Task statement: Using the email thread on consumer offsets and rebalancing, explain in one or two sentences why a simple consumer should not interfere with a high level consumer.

Thanks, Jiangjie.  Understanding more about the auto-commit behavior and
why it's resilient to these is a big help.

We're going to do some deeper investigation and testing.  I'll report back
when I have more information.

Thanks,
Cliff

On Thu, Oct 22, 2015 at 11:48 PM, Jiangjie Qin <j...@linkedin.com.invalid>
wrote:

> Hi Cliff,
>
> If auto.offset.commit is set to true, the offset will be committed in
> following cases in addition to periodical offset commit:
>
> 1. During consumer rebalance before release the partition ownership.
> If consumer A owns partition P before rebalance, it will commit offset for
> partition P during rebalance. If consumer B become the new owner of
> partition P after rebalance, it will start from the committed offset, so
> there will be no duplicate messages.
> 2. When consumer closes.
>
> Rebalance will be triggered in the following cases:
> 1. A consumer joins/leaves the group.
> 2. Some topic/partition changes occurred to the interested topics.(e.g.
> partition expansion for a topic; a new topic created and the consumer is
> using a wildcard that matches the new topic name)
>
> To answer your question:
> Simple consumer should not interfere with high level consumer because it
> does not have any group management embedded.
>
> Typically a single high level consumer group will not rebalance unless
> there is topic/partition change. However, it is possible the consumer
> itself dropped out of the group and rejoins. This typically happens when
> you have a ZK session timeout. In that case, you should see "ZK expired" in
> your log. You can search for that and see if that is the problem.

Provided data:
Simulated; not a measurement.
{"formula": "K4ZrTe4", "space_group": "P4_2/nmc", "property": "lattice thermal conductivity", "of": {"temperature_K": 300}, "method": {"name": "the phonons' Boltzmann equation with three-phonon, four-phonon and isotope scattering, and wave-like tunnelling between branches, on forces from r²SCAN+rVV10", "program": "The DFT code, phono3py 4.13 and FourPhonon 1.3, with our own scripts for the force constants", "known_error": "In our test of r²SCAN near 300 K on 7 crystals with such strongly damped phonons, it was typically a factor of 1.4 from the measured value, and mostly too low."}, "notes": ["The crystal is taken as perfectly ordered, and any mixing of its elements on one kind of site, as in a solid solution, would usually lower the conductivity, and greatly if their masses differ widely.", "The conductivity is a mean over directions, for the perfect lattice as it is at 0 K, whether or not that survives to this temperature.", "The force constants were fitted to the forces in 66 randomly displaced supercells, with Born charges found by perturbation theory with r²SCAN.", "The strongest bonds set the cubic forces' share, which says little of a loosely held atom.", "The carriers' medians are weighted by the heat that each mode carries, and that of the free path needn't be the product of the other two. These medians follow whichever modes still carry the heat, so more scattering can raise them.", "Branches are counted from the lowest at each wavevector.", "The phonons' mesh has 441 wavevectors, and a listed mode's share of the heat is that of all its equivalent wavevectors together. The modes nearest Γ also stand for the longer waves that the mesh misses, so their shares, and those of the lowest frequencies, depend on the mesh. The four-phonon rates are sampled at random, so the lifetime and share of a mode that is scattered mostly that way can be far off.", "Tunnelling between branches is in the conductivity, and is left out of the shares of the heat and of the medians.", "Wavevectors q are in the reciprocal axes of the conventional cell.", "The values leave out spin–orbit coupling.", "The remaining notes are on the crystal's structure and ground state.", "The gap in r²SCAN+rVV10 is typically 20 to 30% too narrow, by our tests."], "caution": "Some of these results are doubtful; see the notes after them.", "structure": {"origin_choice": 2, "cell": {"a": 9.932, "c": 7.55}, "sites": [["K", "8g", 0.25, 0.0253, 0.5837], ["Zr", "2a", 0.75, 0.25, 0.75], ["Te", "8g", 0.25, 0.5232, 0.0449]], "relaxed_in": "r²SCAN+rVV10", "starting_structure": "a calculated one from the Alexandria database"}, "values": {"conductivity_W_per_m_K": 0.51, "conductivity_by_axis_W_per_m_K": {"a": 0.55, "b": 0.55, "c": 0.42}, "isotopically_pure_conductivity_W_per_m_K": 0.51, "conductivity_in_100_nm_grains_W_per_m_K": 0.39, "conductivity_by_axis_within_one_100_nm_grain_W_per_m_K": {"a": 0.42, "b": 0.42, "c": 0.33}, "frequency_below_which_heat_is_carried_in_100_nm_grains_cm-1": {"50%": 22, "90%": 57}, "percent_of_heat_by_the_lowest_three_branches_in_100_nm_grains": 58, "lattice_thermal_diffusivity_mm2_per_s": 0.52, "isochoric_heat_capacity_MJ_per_m3_K": 0.98, "heat_carriers": {"median_free_path_nm": 21, "median_speed_km_per_s": 1.1, "median_lifetime_ps": 14, "percent_of_heat_capacity_that_carries_half_the_heat": 0.59}, "frequency_below_which_heat_is_carried_cm-1": {"50%": 17, "90%": 47}, "percent_of_heat_by_frequency_cm-1": {"0 to 10": 20, "10 to 20": 38, "20 to 30": 17, "30 to 40": 11, "40 to 50": 6, "50 to 60": 3, "60 to 70": 2, "over 70": 4}, "percent_of_heat_by_branch": {"1": 27, "2": 18, "3": 24, "4": 4, "5": 4, "6": 3, "7 to 54": 20}, "modes_that_carry_the_most_heat": [{"branch": 3, "at": "q = (1/7, 0, 0)", "equivalent_wavevectors": 4, "frequency_cm-1": 13, "speed_km_per_s": 2.6, "lifetime_ps": 53, "percent_of_heat": 8.0}, {"branch": 3, "at": "q = (1/7, 0, 1/9)", "equivalent_wavevectors": 8, "frequency_cm-1": 17, "speed_km_per_s": 2.4, "lifetime_ps": 28, "percent_of_heat": 6.1}, {"branch": 1, "at": "q = (1/7, 0, 0)", "equivalent_wavevectors": 4, "frequency_cm-1": 5, "speed_km_per_s": 1.1, "lifetime_ps": 190, "percent_of_heat": 5.0}, {"branch": 1, "at": "q = (1/7, 1/7, 1/9)", "equivalent_wavevectors": 8, "frequency_cm-1": 10, "speed_km_per_s": 1.2, "lifetime_ps": 66, "percent_of_heat": 3.0}, {"branch": 2, "at": "q = (1/7, 1/7, 0)", "equivalent_wavevectors": 4, "frequency_cm-1": 8, "speed_km_per_s": 1.1, "lifetime_ps": 100, "percent_of_heat": 2.2}, {"branch": 1, "at": "q = (1/7, 1/7, 0)", "equivalent_wavevectors": 4, "frequency_cm-1": 7, "speed_km_per_s": 1.0, "lifetime_ps": 110, "percent_of_heat": 2.2}, {"branch": 3, "at": "q = (0, 0, 1/9)", "equivalent_wavevectors": 2, "frequency_cm-1": 12, "speed_km_per_s": 2.4, "lifetime_ps": 32, "percent_of_heat": 2.1}, {"branch": 2, "at": "q = (0, 0, 1/9)", "equivalent_wavevectors": 2, "frequency_cm-1": 5, "speed_km_per_s": 1.1, "lifetime_ps": 160, "percent_of_heat": 2.0}], "heat_capacity_weighted_anharmonic_linewidth_percent_of_frequency": 5.3, "cubic_forces_at_classical_thermal_displacements_percent_of_harmonic": 23, "four_phonon_percent_of_heat_carrying_phonons_scattering": 21, "tunnelling_percent_of_conductivity": 17}, "ground_state": {"method": "r²SCAN+rVV10", "program": "dft", "energy_above_hull_meV_per_atom": 0, "magnetic_order": "none"}, "notes_on_the_results": {"notes": ["The conductivity would be 26% higher without four-phonon scattering, and unchanged in the relaxation-time approximation.", "Our own correction for the longest sound waves, which phono3py's mesh samples poorly, gives 13% of the conductivity.", "The grains' walls are taken to scatter every phonon. The conductivity in grains includes 0.09 W/(m K) of tunnelling, which was calculated again with the walls' scattering added to the modes' widths. The values by axis within one grain include tunnelling.", "Tunnelling isn't calculated again for the mean values without four-phonon scattering and with one isotope of each element, but is held at 0.09 W/(m K).", "By the fitted force constants, the lowest optical mode at Γ is 20 cm⁻¹, moving the atoms mostly perpendicular to c, with 75% of its kinetic energy on Te and 25% on K; and the lowest mode of the waves that double the cell, at M, is 17 cm⁻¹, moving the atoms mostly along c, with 72% of its kinetic energy on Te, 17% on K and 11% on Zr. Under 40 cm⁻¹ the fit can be off by tens of cm⁻¹, and can hide a weak instability. A mode can be low because its atoms are heavy, so these shares needn't show which atom is held most loosely.", "At 300 K its phonons are strongly damped. Heat then also shifts their frequencies, which is left out, and can change the value by a third or more.", "A separate calculation of its harmonic spectrum, by frozen waves, found no imaginary mode at its own wavevectors."]}, "run_times": {"this_property": ["Drawing of randomly displaced supercells: 1 s on 4 vCPUs (Intel Xeon).", "r²SCAN+rVV10 single point, 70 runs: from 15 s (54 atoms, 4 k-points) to 2.7 min (90 atoms, 2×2×2 k-mesh) on 16 vCPUs (Intel Xeon), summing to 46 min.", "r²SCAN DFPT permittivity and Born charges with their ground state (18 atoms, 24 k-points, further k-points of its own for the field's response): 17 s on 16 vCPUs (Intel Xeon).", "phono3py and FourPhonon, phonon Boltzmann transport with three-phonon scattering and randomly sampled four-phonon processes, after a fit of force constants to given forces (18 atoms, 441 three-phonon q-points): 3.0 min on 16 vCPUs (Intel Xeon).", "Together these used 13 vCPU-hours."]}}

Written response: A simple consumer should not interfere with a high level consumer because it does not have any group management embedded.